/SimilarityMetrics.jl

Standard similarity metrics in Julia

Primary LanguageJuliaOtherNOASSERTION

SimilarityMetrics.jl

Available metrics:

  • cosine(a, b): Cosine similarity between sets/vectors.
  • expl1(a, b): Exponentiated L1 distance between vectors.
  • expl2(a, b): Exponentiated L2 distance between vectors.
  • jaccard(a, b): Cardinality of intersection divided by cardinality of union for Set's and IntSet's, extended Jaccard definition for AbstractVector's.
  • matching(a, b): Cardinality of intersection for Set's and IntSet's, dot product for AbstractVector's. Sometimes called the Simple Matching Coefficient.
  • overlap(a, b): Cardinality of intersection divided by minimum of cardinality of two inputs.
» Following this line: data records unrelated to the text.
Estimates from a network trained on simulations for materials that may not exist.

We ran ML-r2SCAN on the (01-11) face of LiGd$_3$TaO$_7$ (P-3m1, trigonal) and found that its ionisation energy is 2.87 eV. When the (001) face of Sr$_3$CaGe$_2$ (Ibam, orthorhombic) is calculated with ML-r2SCAN, the ionisation energy is 2.28 eV. When the (0001) face of ScAsS$_3$ (R-3, rhombohedral) is calculated with ML-r2SCAN, the ionisation energy is 6.35 eV. When the (111) surface of CaPtO3 (Pnma) is calculated with ML-r2SCAN, the ionisation energy is 5.43 eV. We ran ML-r2SCAN on a (010) slab of KBa4NdIn4O12 (Cmmm) (remark: 4f levels left out) and found that its ionisation energy is 4.18 eV. When the (10-14) face of MgFe$_2$PtO$_6$ (R3, rhombohedral) is calculated with ML-r2SCAN+U, the ionisation energy is 6.14 eV. We ran ML-r2SCAN on the (102) surface of AgAsO2 (P21) and found that its ionisation energy is 5.53 eV. When the (100) face of CsTe$_2$S$_4$ (P2$_1$/c, monoclinic) is calculated with ML-r2SCAN, the ionisation energy is 4.81 eV.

Approximate values from a learned model for possibly hypothetical materials (not first-principles results).

Compound	Method	Remark	Cation coordination number (mean)
amorphous Hf0.69Sc0.31O1.632N0.142	ML-r²SCAN+rVV10	a learned potential made the glass	6.18
amorphous Hf0.63Al0.37O1.064N0.501	ML-r²SCAN+rVV10	a learned potential made the glass	5.42
amorphous Si43B27Fe17P13 oxide	ML-r²SCAN+rVV10	a learned potential made the glass	3.84
amorphous Ta69Mo26Zr5 oxide	ML-r²SCAN+rVV10	a learned potential made the glass	5.52
amorphous Zr63Ti22Nb15 oxide	ML-r²SCAN+rVV10	a learned potential made the glass	6.30
amorphous (GeO2)0.52(TiO2)0.48	ML-r²SCAN+rVV10	a learned potential made the glass	4.67
amorphous Zn66Sn21Sb13 oxide	ML-r²SCAN+rVV10	a learned potential made the glass	4.83
amorphous 85.1GeO2·14.9Ga2O3	ML-r²SCAN+rVV10	a learned potential made the glass	4.21
amorphous Si0.97Al0.03O0.891N0.729	ML-r²SCAN+rVV10	a learned potential made the glass	3.99
amorphous Hf0.93La0.07O0.519N0.964	ML-r²SCAN+rVV10	a learned potential made the glass	5.77
amorphous Si0.51Al0.35Y0.14O1.108N0.431	ML-r²SCAN+rVV10	a learned potential made the glass	4.46
amorphous (In2O3)0.718(Ga2O3)0.1(SnO2)0.182	ML-r²SCAN+rVV10	a learned potential made the glass	5.57
amorphous In54Sn33B13 oxide	ML-r²SCAN+rVV10	a learned potential made the glass	5.51
amorphous 76.2ZrO2·19Y2O3·4.8TeO2	ML-r²SCAN+rVV10	a learned potential made the glass	6.44
amorphous Si0.62Y0.2Ta0.18O0.854N0.757	ML-r²SCAN+rVV10	a learned potential made the glass	4.74
amorphous (TiO2)0.83(GeO2)0.17	ML-r²SCAN+rVV10	a learned potential made the glass	5.38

According to ML-r2SCANh, Zn3V4O13 in C2/c has a static dielectric constant of 10.2.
Compound	Functional	Remark	Estimated Tauc gap [eV]
amorphous Hf90Al10 oxynitride with 25% N	ML-r2SCAN with HSE06's shift	a learned potential made the glass; this method failed a lab check	3.84
amorphous (SnO₂)₀.₇₀₉(SiO₂)₀.₂₃₃(In₂O₃)₀.₀₅₈	ML-r2SCAN with HSE06's shift	a learned potential made the glass; this method failed a lab check	2.70
amorphous Hf₀.₅₇Al₀.₂₃Zr₀.₁₃La₀.₀₇O₀.₃₉₆N₀.₉₆₉	ML-r2SCAN with HSE06's shift	a learned potential made the glass; this method failed a lab check	3.06
amorphous (HfO₂)₀.₈₁₄(SiO₂)₀.₁₅₅(Al₂O₃)₀.₀₃₁	ML-r2SCAN with HSE06's shift	a learned potential made the glass; this method failed a lab check	5.64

1. orthorhombic La3Pt4As4 [Immm], (101) surface plane: an ML model of the study of adsorption in HSE06 (starting from r2SCAN's structures) HSE06 ΔE_ads(F) -1.71 eV
2. triclinic Pd13S2 [P-1], (001) surface plane: ML-RPBE E_ads of CO (RPBE) -1.52 eV
3. tetragonal Fe4Ga3Si [P4/mmm], (104) surface plane: ML-r2SCAN meta-GGA r²SCAN adsorption energy of CO -1.93 eV
4. rhombohedral Sc2TiNiSnP3 [R-3m], (0001) surface plane: ML-r2SCAN meta-GGA r²SCAN adsorption energy of H2O -0.26 eV
5. triclinic RaFe2(P2O7)2 [P-1], (11-1) surface plane: ML-r2SCAN meta-GGA r²SCAN adsorption energy of CO -0.49 eV
6. rhombohedral ordered Mg0.25Zn0.75S [R3c], (01-12) surface plane: ML-r2SCAN meta-GGA DFT-r2SCAN adsorption energy of atomic fluorine 0.72 eV
7. La4Li2ThSe8 [C2], (10-1) surface: an ML model of the study of adsorption in HSE06 (starting from r2SCAN's structures) HSE06 ΔE_ads(H) -0.16 eV
8. tetragonal RhCuSi2 [P4/nmm], (111) surface plane: ML-RPBE RPBE ΔE_ads(*H) -0.28 eV
9. ScPdB [Cmcm], (170) surface: ML-BEEF-vdW, on RPBE's structures CO adsorption energy (BEEF-vdW) -1.51 eV
10. orthorhombic LaGaSb2 [C222_1], (001) surface plane: ML-RPBE E_ads of CO (RPBE) -0.45 eV
11. rhombohedral Hf2V3Ru [R-3m], (0001) surface plane: ML-r2SCAN meta-GGA r²SCAN adsorption energy of NH3 -1.33 eV
12. cubic Ir3Ge [Pm-3n], (100) surface plane: ML-RPBE RPBE ΔE_ads(*N) -0.01 eV
13. monoclinic Nb2NiAs [P2_1/m], (100) surface plane: an ML model of the study of adsorption in HSE06 (starting from r2SCAN's structures) HSE06 ΔE_ads(H) -0.90 eV
14. monoclinic PrNiCd [Cc], (010) surface plane: ML-r2SCAN meta-GGA DFT-r2SCAN adsorption energy of atomic carbon 2.18 eV
15. tetragonal Nb2GeSb3 [P-4m2], (001) surface plane: ML-RPBE E_ads of OH (RPBE) 0.25 eV
16. cubic Sc2Pd6Zn [Fm-3m], (111) surface plane: ML-RPBE RPBE ΔE_ads(*O) 0.09 eV
17. cubic ScNbAl4 [F-43m], (100) surface plane: an ML model of the study of adsorption in HSE06 (starting from r2SCAN+rVV10's structures) HSE06 ΔE_ads(H) -0.81 eV
18. monoclinic ZrTi4N [C2/c], (100) surface plane: an ML model of the study of adsorption in HSE06 (starting from r2SCAN's structures) HSE06 ΔE_ads(H) -1.34 eV
19. monoclinic LiCuSiAgW [Pm], (111) surface plane: ML-RPBE RPBE ΔE_ads(*H) -0.60 eV
20. hexagonal NbRe2N2 [P6_3/mmc], (10-10) surface plane: ML-RPBE E_ads of OH (RPBE) -1.17 eV
21. triclinic KNiPd14PTe2 [P1], (-112) surface plane: ML-r2SCAN meta-GGA DFT-r2SCAN adsorption energy of atomic carbon 2.21 eV
22. hexagonal LaAuSi [P-62m], (10-10) surface plane: ML-RPBE RPBE ΔE_ads(*C) 2.49 eV
23. Ca3LaIr4 [R3], (01-12) surface: ML-RPBE E_ads of CO (RPBE) -2.49 eV
24. monoclinic Ga4GeO8 [C2/m], (20-1) surface plane: an ML model of the study of adsorption in HSE06 (starting from r2SCAN's structures) OH adsorption energy (HSE06) 1.85 eV
25. trigonal HfSnO [P3m1], (01-11) surface plane: ML-r2SCAN meta-GGA DFT-r2SCAN adsorption energy of atomic oxygen -1.50 eV
26. Mn6Tl2Sn2Se7O8 [Fd-3m], (111) surface: ML-RPBE E_ads of OOH (RPBE) 3.55 eV
27. orthorhombic SrSc2SiO6 [Cmc2_1], (100) surface plane: an ML model of the study of adsorption in HSE06 (starting from r2SCAN's structures) NH3 adsorption energy (HSE06) -1.07 eV
28. monoclinic CsScGeTe4 [Pm], (100) surface plane: ML-BEEF-vdW, on RPBE's structures N adsorption energy (BEEF-vdW) 1.35 eV
29. tetragonal HfIr8 [I4/mmm], (301) surface plane: ML-RPBE RPBE ΔE_ads(*O) 0.10 eV
30. orthorhombic Cs3La3Sm4Ge6O24 [C222_1], (110) surface plane: an ML model of the study of adsorption in HSE06 (starting from r2SCAN's structures) HSE06 ΔE_ads(H) 0.15 eV
31. rhombohedral CaTi2Ni9 [R-3m], (11-26) surface plane: ML-RPBE RPBE ΔE_ads(*Cl) -2.07 eV
32. monoclinic Rh6As5 [C2/c], (112) surface plane: ML-RPBE RPBE ΔE_ads(*O) 1.10 eV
Estimates, from a fitted model

For each compound: ML-estimated χ [eV]; ML-estimated volume per atom [Å^3]; ML-estimated coefficient of thermal expansion [10⁻⁶/K]
Te0.9Se0.1 | 4.7 33 26.1
OF | 4.8 14.7 40.8
rhodium bromide RhBr₃ | 5.1 26 22.5
zinc tin nitride Zn₀.₈₁Sn₁.₁₉N₂ (P6₃mc) | 4.6 13.6 6.0
Ir₀.₆₇S₁.₉₄Se₀.₀₆ | 4.8 16.7 8.3
Pm-3m CaH₅N₂MgBr₃ | 1.6 16.5 25.7
lithium cesium sulfide Li₁.₉₄Cs₀.₀₆S | 1.4 16.5 26.0
CsYb₂Na₂SbP₂ | 2.4 28 20.3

formula & theory & remark & n-type SBH [eV] \\
\hline
Ge(100) with a HfOs overlayer & ML-r²SCAN with HSE06 band edges & this method failed a lab check & 0.4 \\
4H-SiC(0001) with a MgY overlayer & ML-r²SCAN with HSE06 band edges & this method failed a lab check & 1.1 \\
AlGaN$_2$(10-10) with a Be$_4$B overlayer & ML-r²SCAN with HSE06 band edges & this method failed a lab check & 1.5 \\
Si(110) with a VCoSi overlayer & ML-r²SCAN with HSE06 band edges & this method failed a lab check & 0.5 \\
Sc3Si5 on AlGaN2(000-1) & ML-r²SCAN with HSE06 band edges & this method failed a lab check & 1.2 \\
WIr3 on ZnO(10-10) & ML-r²SCAN with HSE06 band edges & this method failed a lab check & 0.1 \\
Ge(111) with a ZrAl$_3$ overlayer & ML-r²SCAN with HSE06 band edges & this method failed a lab check & 0.5 \\
Sc3RuC4 on F-terminated diamond(110) & ML-r²SCAN with HSE06 band edges & this method failed a lab check & 1.3 \\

# Predictions of a model fitted to DFT for materials that may not exist

## Sc6InAs2S3 [C2/m]
ML-DFT (r2SCAN) results
K/G: 1.62

## Mo2La5O12 [Pmn21]
ML-r2SCAN+U results
K/G: 2.48

## LiCe3SiS7 [P63]
ML-DFT (r2SCAN) results
K/G: 1.76

## Sn8Ge3Te4Se [R-3m]
ML-r2SCAN+rVV10 results
K/G: 1.74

# Properties predicted by machine learning for known or invented materials (not simulated directly)

ML-r²SCAN+SOC predicts that Tl2BeF4 in Pnma has a r2SCAN gap with the coupling of 4.5 eV. ML-r²SCAN+SOC gives HoLiTe2 in I4_1/amd, no. 141 (remark: 4f levels left out) a r2SCAN gap with the coupling of 0.9 eV. ML-r²SCAN+SOC gives B2AsN in R32, no. 155 a r2SCAN gap with the coupling of 1.1 eV. ML-r²SCAN+SOC predicts that Ti2Zr4Y3Li3N12 in P1, no. 1 has a r2SCAN gap with the coupling of 0.9 eV. ML-r²SCAN+SOC gives Na4Zr2SiO16C4 in C2/c, no. 15 a r2SCAN gap with the coupling of 4.7 eV. ML-r²SCAN+SOC gives C12H13Cl5O2S in P-1, no. 2 a r2SCAN gap with the coupling of 3.5 eV. ML-r²SCAN+SOC gives U3MgSr8P10N in P-1, no. 2 a r2SCAN gap with the coupling of 0.6 eV. ML-r²SCAN+SOC gives Bi7As3O18 in P1, no. 1 a r2SCAN gap with the coupling of 2.9 eV. ML-r²SCAN+SOC gives CaBe2P2O8 in P-3, no. 147 a r2SCAN gap with the coupling of 6.7 eV. ML-r²SCAN+SOC gives BiCaF5 in C2/c, no. 15 a r2SCAN gap with the coupling of 3.9 eV. ML-r²SCAN+SOC predicts that SnCu2BaTe4 in Ama2, no. 40 has a r2SCAN gap with the coupling of 0.3 eV. ML-r²SCAN+SOC predicts that HfCuKSe3 in Cmcm, no. 63 has a r2SCAN gap with the coupling of 0.6 eV. ML-r²SCAN+SOC gives Rb5AgP2 in P63/mmc a r2SCAN gap with the coupling of 0.7 eV. ML-r²SCAN+SOC predicts that Ag8Na4Cl3F9 in I-42m, no. 121 has a r2SCAN gap with the coupling of 1.0 eV. ML-r²SCAN+SOC gives AgPdCl3O9 in P-1, no. 2 a r2SCAN gap with the coupling of 1.6 eV. ML-r²SCAN+SOC predicts that AlBiSe3 in P2_1/m, no. 11 has a r2SCAN gap with the coupling of 0.7 eV. ML-r²SCAN+SOC predicts that Zn2Cd2Te3Se in Cmm2, no. 35 has a r2SCAN gap with the coupling of 1.2 eV. ML-r²SCAN+SOC gives USc3B3O12 in P6_3/mmc, no. 194 a r2SCAN gap with the coupling of 1.8 eV. ML-r²SCAN+SOC predicts that AgGa3FrTe6As in C2/m, no. 12 has a r2SCAN gap with the coupling of 0.8 eV. ML-r²SCAN+SOC predicts that C20H34N4O18U2 in P-1 has a r2SCAN gap with the coupling of 1.8 eV. ML-r²SCAN+SOC predicts that C34H20MgO8 in P-1, no. 2 has a r2SCAN gap with the coupling of 2.5 eV. ML-r²SCAN+SOC gives TiMgSeO6 in P-31c, no. 163 a r2SCAN gap with the coupling of 2.6 eV. ML-r²SCAN+SOC gives Ag4CrTi2K5Te2Se8 in C222, no. 21 a r2SCAN gap with the coupling of 0.9 eV. ML-r²SCAN+SOC gives PaBa2N3 in Cmce, no. 64 a r2SCAN gap with the coupling of 0.9 eV. ML-r²SCAN+SOC predicts that RbH2PO3Se in Cm, no. 8 has a r2SCAN gap with the coupling of 4.4 eV. ML-r²SCAN+SOC gives PtNa2Te3O12 in R-3m, no. 166 a r2SCAN gap with the coupling of 1.7 eV. ML-r²SCAN+SOC predicts that TcRb2H9 in Cmc2_1, no. 36 has a r2SCAN gap with the coupling of 4.9 eV. ML-r²SCAN+SOC predicts that ScBaPO in Pmc2_1, no. 26 has a r2SCAN gap with the coupling of 1.6 eV. ML-r²SCAN+SOC gives Sr2Lu2O5 in P4/mmm a r2SCAN gap with the coupling of 2.2 eV. ML-r²SCAN+SOC predicts that LaGe10BH10O8 in R-3m, no. 166 has a r2SCAN gap with the coupling of 2.5 eV. ML-r²SCAN+SOC gives C14H13Bi3O4Se2 in P-1, no. 2 a r2SCAN gap with the coupling of 1.8 eV. ML-r²SCAN+SOC predicts that CsAcS2O8 in P2_1/m, no. 11 has a r2SCAN gap with the coupling of 6.5 eV.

AbstractVector's use definition like extended Jaccard.
  • pearson(a, b): Pearson correlation between sets/vectors.

Usage Examples

Measuring the similarity between sets:

using SimilarityMetrics

a, b = Set{ASCIIString}(), Set{ASCIIString}()

add!(a, "a")
add!(a, "b")

add!(b, "b")
add!(b, "c")

cosine(a, b)
expl1(a, b)
expl2(a, b)
jaccard(a, b)
matching(a, b)
overlap(a, b)
pearson(a, b)

Measuring the similarity between vectors:

a, b = [0, 0, 0, 0], [0, 0, 0, 0]

a[1] = 1
a[2] = 1

b[2] = 1
b[3] = 1

cosine(a, b)
expl1(a, b)
expl2(a, b)
jaccard(a, b)
matching(a, b)
overlap(a, b)
pearson(a, b)